There's something similar in all these lines. Can you spot it?:
"I am Sir Oracle, and when I ope my lips let no dog bark!"
"You call me misbeliever, cutthroat dog, and spit on my Jewish gaberdine... Should I not say, "Hath a dog money? is it possible a cut can lend three thousand ducats?"... you spurned me such a day; another time you called me dog-and for these courtesies I'll lend you thus much moneys."
"The patch is kind enough, but a huge feeder, snail-slow in profit, and he sleeps by day more than the wildcat. Drones hive not with me."
"I have never heard a passion so confused, so strange, outrageous, and so variable as the dog Jew did utter in the streets"
"Thou called'st me dog before thou hadst cause, but since I am a dog beware my fangs."
"Oh, be though damned, inexecrable dog... Souls of animals infuse themselves into the trunks of men... for thy desires are wolvish, bloody, starved, and ravenous."
"For do but note a wild and wanton herd or race of youthful and unhandled colts fetching mad bounds, bellowing and neighing loud."
Yes! You got it. Shakespeare uses a lot of animal imagery. And in this particular play, lots of dogs.
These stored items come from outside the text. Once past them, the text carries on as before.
C9H7BrCl3N3 in P21 by r2SCAN+rVV10 -> ΔE(VB1–VB2) 0.13 eV
Cs2Pd3Te4 in No. 69 by r2SCAN+rVV10 -> conduction-band effective mass 0.70 m_0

According to LDA, RuCo2Si6 (#164) has a lowest optical phonon at the zone centre (negative if imaginary) of 104.0 cm⁻¹. At the PET-OMAD-S (machine-learned potential) level, Hf3TiC4 (#47) shows a lowest optical phonon at the zone centre (negative if imaginary) of 132.0 cm⁻¹.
tetragonal Ir-Au-Zn compound IrAuZn2 in I4/mmm, No. 139 was studied in DFT-r2SCAN, where its iridium 5d occupation number per atom equals 8.6, its centroid of the occupied Ir 5d PDOS (EF = 0) equals -2.29 eV, its gold 5d occupation number per atom equals 9.7, its centroid of the occupied Au 5d PDOS (EF = 0) equals -5.38 eV, its zinc 3d occupation number per atom equals 10 and its centroid of the occupied Zn 3d PDOS (EF = 0) equals -7.48 eV.
Within DFT-r2SCAN, tetragonal La2Ni3PtGe4 (lanthanum nickel platinum germanide) in P-4m2, No. 115 is found to have a N(EF) with SOC of 0.52 per eV per atom.
Ca3Ag2Zn9 in Immm was studied in DFT-r2SCAN, where its E_f equals -0.3 eV per atom.
monoclinic RbLaN4H8 in C2/c, No. 15 was studied in DFT-r2SCAN, where its cell volume per atom equals 13 Å^3/atom.
Y4GaCBi in Cmcm was studied in DFT-r2SCAN, where its worst-axis resistivity scaling figure of merit ρ0 × λ equals 148 ×10⁻¹⁶ Ω m².
rhombohedral MgZnTi2O6 (magnesium zinc titanium oxide) in R3, No. 146 was studied in r2SCAN shifted to the HSE06 gap, where its direct optical absorption onset E_onset at 1 μm⁻¹ equals 5.05 eV, its calculated optical absorption onset relative to Eg equals 0.08 eV, its direct optical absorption onset E_onset at 10 μm⁻¹ equals 5.23 eV, its linear absorption coefficient (direct transitions, 589 nm) equals 0.00 per μm and its photovoltaic efficiency limit of a 0.5 μm film from direct optical transitions equals 0.0 %.
monoclinic Y-Ni-Zn compound Y4Ni2Zn5 in P2/m, No. 10 was studied in DFT-r2SCAN, where its distance between nearest nickel atoms equals 2.52 Å, its distance between nearest zinc atoms equals 2.58 Å, its nearest-neighbour Ni–Zn distance equals 2.62 Å and its nearest-neighbour Y–Ni distance equals 2.74 Å.
cubic Sc-Fe-Ru compound ScFe4Ru in F-43m, No. 216 was studied in DFT-r2SCAN, where its scandium 3d occupation number per atom equals 1.9, its centroid of the occupied Sc 3d PDOS (EF = 0) equals -1.92 eV, its iron 3d occupation number per atom equals 6.7, its centroid of the occupied Fe 3d PDOS (EF = 0) equals -2.40 eV, its ruthenium 4d occupation number per atom equals 7.4 and its centroid of the occupied Ru 4d PDOS (EF = 0) equals -1.99 eV.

DFT results

Task: estimate the r²SCAN+rVV10 result for (tert-butyl)(dimethylamino)dimethylsilane adsorbed on amorphous HfO₂ surface bearing 6.7 OH groups per nm² (supercell area of 1.19 nm²) (remark: one patch of a glass that a learned potential made).
Answer: change in the cell's dipole moment on adsorption (positive if its positive end points outward) 0.25 e Å, zero-point correction to the adsorption energy 0.08 eV and harmonic entropy of adsorption (250 °C, 1 bar) -216 J/(mol K)

Q: What does r²SCAN+rVV10 give for NH3 adsorbed on a full inhibitor layer of bis(dimethylamino)dimethylsilane (bound by SiMe2(NMe2)2 + H* → SiC4H12N* + C2H7N; 2.1 per nm²) on amorphous SiO2 with 4.1 OH per nm² (1.45 nm² cell) (remark: one patch of a glass that a learned potential made; the slab has a lower form)?
A: The change in the cell's dipole moment on adsorption (positive if its positive end points outward) is 0.05 e Å, the zero-point correction to the adsorption energy is 0.07 eV and the harmonic entropy of adsorption (250 °C, 1 bar) is -133 J/(mol K).

Task: estimate the r²SCAN+rVV10 result for iodoethane adsorbed on a-Si₃N₄ with 4.3 NH₂/nm² and 4.3 NH/nm² (supercell area of 1.16 nm²) (remark: one patch of a glass that a learned potential made; the slab has a lower form).
Answer: change in the cell's dipole moment on adsorption (positive if its positive end points outward) -0.37 e Å, zero-point correction to the adsorption energy 0.02 eV and harmonic entropy of adsorption (250 °C, 1 bar) -160 J/(mol K)

Task: estimate the r²SCAN+rVV10 result for H2 adsorbed on bare TiN(100) (1.16 nm² cell).
Answer: change in the cell's dipole moment on adsorption (positive if its positive end points outward) 0.06 e Å, change in work function on adsorption -0.11 eV, zero-point correction to the adsorption energy 0.10 eV and harmonic entropy of adsorption (250 °C, 1 bar) -97 J/(mol K)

Maybe I'm hypersensitive to the subject because I'm still on the fence with my newest idea for a major (Wildlife and Wildlands Conservation), but as I was reading through the text I couldn't help but notice the motif. I almost focused only on the dogs, because there are a lot of them, and, for the most part, they all focus on Shylock. But I though it was important to recognize that he uses animals generally for comparisons, as well as to make a repeated point about one character.
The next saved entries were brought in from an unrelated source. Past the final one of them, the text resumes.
First-principles data

Calculations on bulk Janus 2H-MoSeS with the Wannier-Mott model (on r2SCAN's masses and permittivity) yield a Wannier-Mott exciton radius of 12.6 Å and an Eb (Wannier-Mott) of 0.050 eV.
Calculations on NaInTe2 [I-42d] with the Wannier-Mott model (on r2SCAN's masses and permittivity) yield a Wannier-Mott exciton radius of 19.5 Å and an Eb (Wannier-Mott) of 0.064 eV.
With the Wannier-Mott model (on r2SCAN's masses and permittivity), we obtain for Al3PS3 [Pm] a Wannier-Mott exciton radius of 10.8 Å and an Eb (Wannier-Mott) of 0.126 eV.
With the Wannier-Mott model (on r2SCAN's masses and permittivity), we obtain for CdAl2Se4 [Fd-3m] a Wannier-Mott exciton radius of 41.6 Å and an Eb (Wannier-Mott) of 0.025 eV.
Calculations on CuGaS2 [Cm] with the Wannier-Mott model (on r2SCAN's masses and permittivity) yield a Wannier-Mott exciton radius of 33.1 Å and an Eb (Wannier-Mott) of 0.028 eV.
With the Wannier-Mott model (on r2SCAN's masses and permittivity), we obtain for spinel Y2CdS4 [Fd-3m] a Wannier-Mott exciton radius of 16.3 Å and an Eb (Wannier-Mott) of 0.080 eV.
With the Wannier-Mott model (on r2SCAN's masses and permittivity), we obtain for Sr2Mg7As6 [R-3] a Wannier-Mott exciton radius of 39.9 Å and an Eb (Wannier-Mott) of 0.023 eV.
With the Wannier-Mott model (on r2SCAN's masses and permittivity), we obtain for spinel CdIn2Se4 [Fd-3m] a Wannier-Mott exciton radius of 67.0 Å and an Eb (Wannier-Mott) of 0.013 eV.
With the Wannier-Mott model (on r2SCAN's masses and permittivity), we obtain for NaCdAs [Pnma] a Wannier-Mott exciton radius of 274.4 Å and an Eb (Wannier-Mott) of 0.002 eV.
With the Wannier-Mott model (on r2SCAN's masses and permittivity), we obtain for Ac2SnCl2 [P-3m1] a Wannier-Mott exciton radius of 19.3 Å and an Eb (Wannier-Mott) of 0.043 eV.
With the Wannier-Mott model (on r2SCAN's masses and permittivity), we obtain for HgBeS2 [I-42d] a Wannier-Mott exciton radius of 21.4 Å and an Eb (Wannier-Mott) of 0.050 eV.
With the Wannier-Mott model (on r2SCAN's masses and permittivity), we obtain for body-centered cubic Ag3PO4 a Wannier-Mott exciton radius of 7.1 Å and an Eb (Wannier-Mott) of 0.246 eV.
With the Wannier-Mott model (on r2SCAN's masses and permittivity), we obtain for HgIn2Se4 [I-42m] a Wannier-Mott exciton radius of 50.0 Å and an Eb (Wannier-Mott) of 0.019 eV.
With the Wannier-Mott model (on r2SCAN's masses and permittivity), we obtain for Ac2GeCl2 [P-3m1] a Wannier-Mott exciton radius of 17.4 Å and an Eb (Wannier-Mott) of 0.050 eV.
Calculations on PbBrF [P4/nmm] with the Wannier-Mott model (on r2SCAN's masses and permittivity) yield a Wannier-Mott exciton radius of 9.6 Å and an Eb (Wannier-Mott) of 0.151 eV.
With the Wannier-Mott model (on r2SCAN's masses and permittivity), we obtain for CuInSi2As4 [I-4] a Wannier-Mott exciton radius of 110.2 Å and an Eb (Wannier-Mott) of 0.005 eV.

Calculated properties

We ran PET-OMAD-S (machine-learned potential) on HfTiN in Pmn21 and found that its volume is 13 Å³ per atom.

Calculated properties

Q: What does r2SCAN meta-GGA give for the (100) surface of calcium nitride (Ca3N2) in Pbca, orthorhombic?
A: The surface energy is 1.1 J/m².

Q: What does r2SCAN+rVV10 give for the (001) Sr2CdBiAs surface in Cmc2_1, orthorhombic (remark: may be polar)?
A: The surface energy is 0.7 J/m².

Task: estimate the r2SCAN+rVV10 result for the (010) surface of LiAlF4 in P21/c.
Answer: surface energy 0.9 J/m²

Q: What does r2SCAN meta-GGA give for the (105) HfZrCu surface in I4mm, tetragonal?
A: The surface energy is 1.9 J/m².

Task: estimate the r2SCAN+rVV10 result for the (001) Ca4Sb2S surface in I-42d, tetragonal (remark: perhaps lowered by a distortion).
Answer: surface energy 0.8 J/m²

Task: estimate the r2SCAN meta-GGA result for the (10-1) Zr9S2 surface in P2_1/c, monoclinic.
Answer: surface energy 1.7 J/m²

Task: estimate the r2SCAN+rVV10 result for the (0001) 1T-palladium ditelluride surface.
Answer: surface energy 0.4 J/m²

Q: What does r2SCAN meta-GGA give for the (111) surface of LiInPb2 in P4/mmm?
A: The surface energy is 0.3 J/m².

Task: estimate the r2SCAN meta-GGA result for the (10-4) Cs2Ag surface in P2_1/m, monoclinic.
Answer: surface energy 0.1 J/m²

Task: estimate the r2SCAN meta-GGA result for the (01-12) Pt5Al2O4 surface in P-3m1, trigonal.
Answer: surface energy 1.6 J/m²

Q: What does r2SCAN+rVV10 give for the (111) BiZnAlSe4 surface in P4/nnc, tetragonal (remark: perhaps lowered by a distortion)?
A: The surface energy is 0.4 J/m².

Q: What does r2SCAN meta-GGA give for the (10-10) surface of tungsten phosphide (WP) in P-6m2, hexagonal?
A: The surface energy is 2.2 J/m².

tetragonal NiRh5Zn2B2 (P4/mbm, #127)
functional: r2SCAN
DOS(E_F): 0.36 per eV per atom

orthorhombic La3Pd4P4 (Immm, #71)
functional: r2SCAN
DOS(E_F): 0.34 per eV per atom

trigonal Ti3Ni4Al2 (P-3m1, #164)
functional: r2SCAN
DOS(E_F): 0.80 per eV per atom

rhombohedral Ba4ScIr3O12 (R-3m, #166)
functional: r2SCAN
DOS(E_F): 0.38 per eV per atom

monoclinic Pd3AgZn (C2/m, #12)
functional: r2SCAN
DOS(E_F): 0.32 per eV per atom

TiWAs4 (Cm)
functional: r2SCAN
DOS(E_F): 0.055 per eV per atom

tetragonal Ni2AuAl (P4/mmm, #123)
functional: r2SCAN
DOS(E_F): 0.50 per eV per atom

orthorhombic TiCu4Zn (Pmmm, #47)
functional: r2SCAN
DOS(E_F): 0.47 per eV per atom

tetragonal NbCoAuZn (P4mm, #99)
functional: r2SCAN
DOS(E_F): 0.40 per eV per atom

tetragonal SrPt2AlGe (P4/nmm, #129)
functional: r2SCAN
DOS(E_F): 0.54 per eV per atom

orthorhombic La2Rh2AuSi3 (Amm2, #38)
functional: r2SCAN
DOS(E_F): 0.52 per eV per atom

La2AlSn2 (C2/m)
functional: r2SCAN
DOS(E_F): 0.28 per eV per atom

Shylock is compared to a dog over and over again. Sometimes by others, sometimes by himself. With today's attitude of dogs as man's best friend, this might not be much worse of a comparison than to say that Shylock was inferior, but loved. However, in Shakespeare's time the idea of keeping dogs as pets was frowned upon. They were used for hunting and gaurding, and not much more. One special troupe of dogs used was trained to preform, do tricks, and jig as part of Elizabethan entertainment. Another form of entertainment, dog fighting, dates back thousands of years. But their value as companions was not appreciated.
So as Shylock is repeatedly being called a dog, there is a sort of dehumanization going on. They are saying he is inhuman and less than them. He claims they call him dog without cause, and then warns them to beware his fangs. I think images of violence are easier for people to imagine when they are linked to animals rather than people. We like to think of people as rational, and animals as driven by instinct. With Shylock acting as the animal, his anger with Antonio seems much more real and dangerous. And Shylock seems more inhuman and less capable of mercy. The other characters dehumanize Shylock by comparing him with a dog, and he retaliates by showing anger and intolerance characteristic of an animal. Still not sure if he's the villain of not...
Erik | October 21, 2011 at 12:55 PM
That is interesting that there was so much imagery in your play about animals. It did not seem like there was any at all in mine about Richard II. Are there any elements in the play you studied that are more conducive, perhaps, to animal references than other plays?
Martina S. | October 21, 2011 at 2:18 PM
Wow, that's a good question... I feel like comedies and romances would have more lighthearted imagery that histories or tradegies, so that's probably part of it. But with this I think of it as being intentional. Shakespeare wanted to put across the point that all the other men degraded Shylock and thought he was less than them for being a Jew. And the motif he chose for that was comparing Shylock to a dog. The other animal imagery isn't more than normal, although it is still important.